My ATO container is a 2 gallon water jug like goes in drinking water office coolers. The bulkhead is the bottom portion of a toilet fill kit. Not many realize it but the portion that is connected to the water supply and screws into the bottom of the toilet tank is a small bulkhead connector. You simply saw off everything above the inside flange. Then I use a float switch inside the sump pump compartment, and another float switch inside the RODI tank to turn the RODI off and on. So... my tank (actually the sump) is ATO gravity feed from my 2 gallon RODI tank, and my 2 gallon RODI tank is ATO from the RODI system ... My float switches are DIY and use micro-switches out of a cannibalized copy machine. They turn on and off 1/4" pipe servo valves intended for air systems (air systems are wet so they do fine and are cheaper). You can get those from McMasterCarr.

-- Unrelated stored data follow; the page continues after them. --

Q: What does GGA-PBEsol give for a neutral arsenic-on-iron antisite in AsFeO4 in C2 (24-atom host supercell)?
A: The net spin magnetization integrated over the cell is 5 μ_B and the maximum atom-resolved spin moment is 3.687 μ_B.

Task: estimate the r²SCAN-L result for a silver atom occupying an yttrium lattice site in thortveitite-type O7Si2Y2 (doped with 25% silver).
Answer: net spin magnetization integrated over the cell 2 μ_B and maximum atom-resolved spin moment 0.723 μ_B

Q: What does GGA-PBEsol give for an antimony atom occupying a silver lattice site in delafossite AgInO2 in R-3m (on 1 of 7 sublattice sites) (remark: doubtful: the moment doesn't fit the electron count, so bands are partly filled on this k-mesh)?
A: The net spin magnetization integrated over the cell is 1.334 μ_B and the maximum atom-resolved spin moment is 0.178 μ_B.

Q: What does r2SCAN meta-GGA give for a selenium atom occupying a bromine lattice site in ordered Cs0.75Rb0.25Br in Im-3m (on 1 of 16 sublattice sites)?
A: The net spin magnetization integrated over the cell is 0.999 μ_B and the maximum atom-resolved spin moment is 0.495 μ_B.

Task: estimate the B1WC result for a neutral Ga vacancy (site 1 of 6) in Ga6N4PAs in P3m1 (36-atom cell) (remark: doubtful: the moment doesn't fit the electron count, so bands are partly filled on this k-mesh).
Answer: net spin magnetization integrated over the cell 1.49 μ_B and maximum atom-resolved spin moment 0.346 μ_B

Task: estimate the r2SCAN meta-GGA result for a neutral molybdenum-on-tellurium antisite in ordered MoS1.5Te0.5 in C2/m (24-atom host supercell).
Answer: net spin magnetization integrated over the cell 2 μ_B and maximum atom-resolved spin moment 2.014 μ_B

Q: What does SCAN+rVV10 give for Re substituting for Si (site 1 of 5) in SiC in P3m1 (1 in 20)?
A: The net spin magnetization integrated over the cell is 1.068 μ_B and the maximum atom-resolved spin moment is 0.797 μ_B.

Q: What does GGA-PBEsol give for the neutral phosphorus self-interstitial in Al7As5P2 in I-4m2 (70-atom host supercell)?
A: The net spin magnetization integrated over the cell is 1 μ_B and the maximum atom-resolved spin moment is 0.156 μ_B.

Task: estimate the TASK result for a neutral lithium interstitial in Cl6K2SnSr in R3 (30-atom host supercell).
Answer: net spin magnetization integrated over the cell 1 μ_B and maximum atom-resolved spin moment 0.417 μ_B

Task: estimate the GGA-PBEsol result for a copper atom occupying a nickel lattice site (site 1 of 3) in CoFe3Ni3Pt in Fmmm (doped with 16.7% copper) (remark: doubtful).
Answer: net spin magnetization integrated over the cell 23.18 μ_B

Q: What does GGA-PBEsol give for an indium atom occupying a calcium lattice site (8-fold site) in Ca4IrO6 in R-3c (on 1 of 16 sublattice sites)?
A: The net spin magnetization integrated over the cell is 3 μ_B and the maximum atom-resolved spin moment is 0.415 μ_B.

Task: estimate the r2SCAN meta-GGA result for a neutral oxygen vacancy defect (site 3 of 8) in Mo3Na2O16Te3 in C2 (24-atom host supercell).
Answer: net spin magnetization integrated over the cell 2 μ_B

Task: estimate the r2SCAN meta-GGA result for a neutral oxygen vacancy defect (site 3 of 3) in FeNbO6Sr2 in P2_1/c (40-atom host supercell) (remark: not the ground state).
Answer: net spin magnetization integrated over the cell 18 μ_B and maximum atom-resolved spin moment 3.960 μ_B

Task: estimate the DFT-LDA result for NaMg7C12 in C2/m (close pair) (remark: doubtful).
Answer: net spin magnetization integrated over the cell 0.310 μ_B and maximum atom-resolved spin moment 0.049 μ_B

Task: estimate the GGA-PBEsol result for a tantalum atom occupying a gallium lattice site in chalcopyrite CuGaS2 (on 1 of 8 sublattice sites).
Answer: net spin magnetization integrated over the cell 1.926 μ_B and maximum atom-resolved spin moment 1.015 μ_B

Task: estimate the r2SCAN meta-GGA result for a neutral arsenic vacancy defect (next to 4 Al) in Al3As2GaP2 in Pm (32-atom host supercell).
Answer: net spin magnetization integrated over the cell 0.999 μ_B and maximum atom-resolved spin moment 0.058 μ_B

Q: What does r2SCAN meta-GGA give for Ga substituting for Zn (site 3 of 3) in MgCd2Zn3Te6 in Pm (1 in 12) (remark: doubtful)?
A: The net spin magnetization integrated over the cell is 0.500 μ_B and the maximum atom-resolved spin moment is 0.123 μ_B.

Q: What does r2SCAN meta-GGA give for Si substituting for P in ScAgP2O7 in C2 (1 in 6)?
A: The net spin magnetization integrated over the cell is 1 μ_B and the maximum atom-resolved spin moment is 0.246 μ_B.

Q: What does PBE0 give for a silicon atom occupying a tellurium lattice site in wurtzite MgTe in P6_3mc (on 1 of 18 sublattice sites)?
A: The net spin magnetization integrated over the cell is 2 μ_B and the maximum atom-resolved spin moment is 0.403 μ_B.

Q: What does mBEEF give for a silicon atom occupying a tungsten lattice site in wolframite-type MgO4W (on 1 of 4 sublattice sites)?
A: The net spin magnetization integrated over the cell is 2 μ_B and the maximum atom-resolved spin moment is 0.645 μ_B.

Task: estimate the r²SCAN+D3(BJ)-ATM result for the neutral cesium self-interstitial in Cs3FH2 in P-3m1 (24-atom host supercell).
Answer: net spin magnetization integrated over the cell 1 μ_B and maximum atom-resolved spin moment 0.035 μ_B

Q: What does r2SCAN meta-GGA give for a silicon atom occupying a boron lattice site in BCa2FN2 in Pnma (on 1 of 8 sublattice sites)?
A: The net spin magnetization integrated over the cell is 1 μ_B and the maximum atom-resolved spin moment is 0.151 μ_B.

Task: estimate the rMS-RPBEl result for a neutral mercury-on-sodium antisite in Br4HgNa2 in Cmmm (28-atom host supercell).
Answer: net spin magnetization integrated over the cell 1 μ_B and maximum atom-resolved spin moment 0.396 μ_B

Task: estimate the r²SCAN+rVV10 result for a palladium atom occupying a tantalum lattice site in O8Ta2Zn3 in C2/c (on 1 of 4 sublattice sites).
Answer: net spin magnetization integrated over the cell 1 μ_B and maximum atom-resolved spin moment 0.407 μ_B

Many of us have an old toilet fill valve in a junk box, .. well.. drum roll.. you have a small bulkhead connector and didn't even know it... wink.. and it will pressure fit lots of small sized tubes at the input side.
The float switches are made of 1/4" thick acrylic sheet cut and heat formed with pill bottle floats. One arm of acrylic hinges on another piece that has the micro-switch and as it reaches the fill mark contacts the normal closed contacts to kill power to the servo. It takes two micro-switches per float so you have both, a full turn off the water level, and a low start to fill level. If you don't do that your servo will chatter because it will turn on and off constantly, plus that will short cycle your membrane and not be giving you the best water. We want as little of the "first start" membrane water as is reasonable.
You better know what you are doing... you can flood your house when you are gone a few days... (being a retired machine design engineer has it's perks).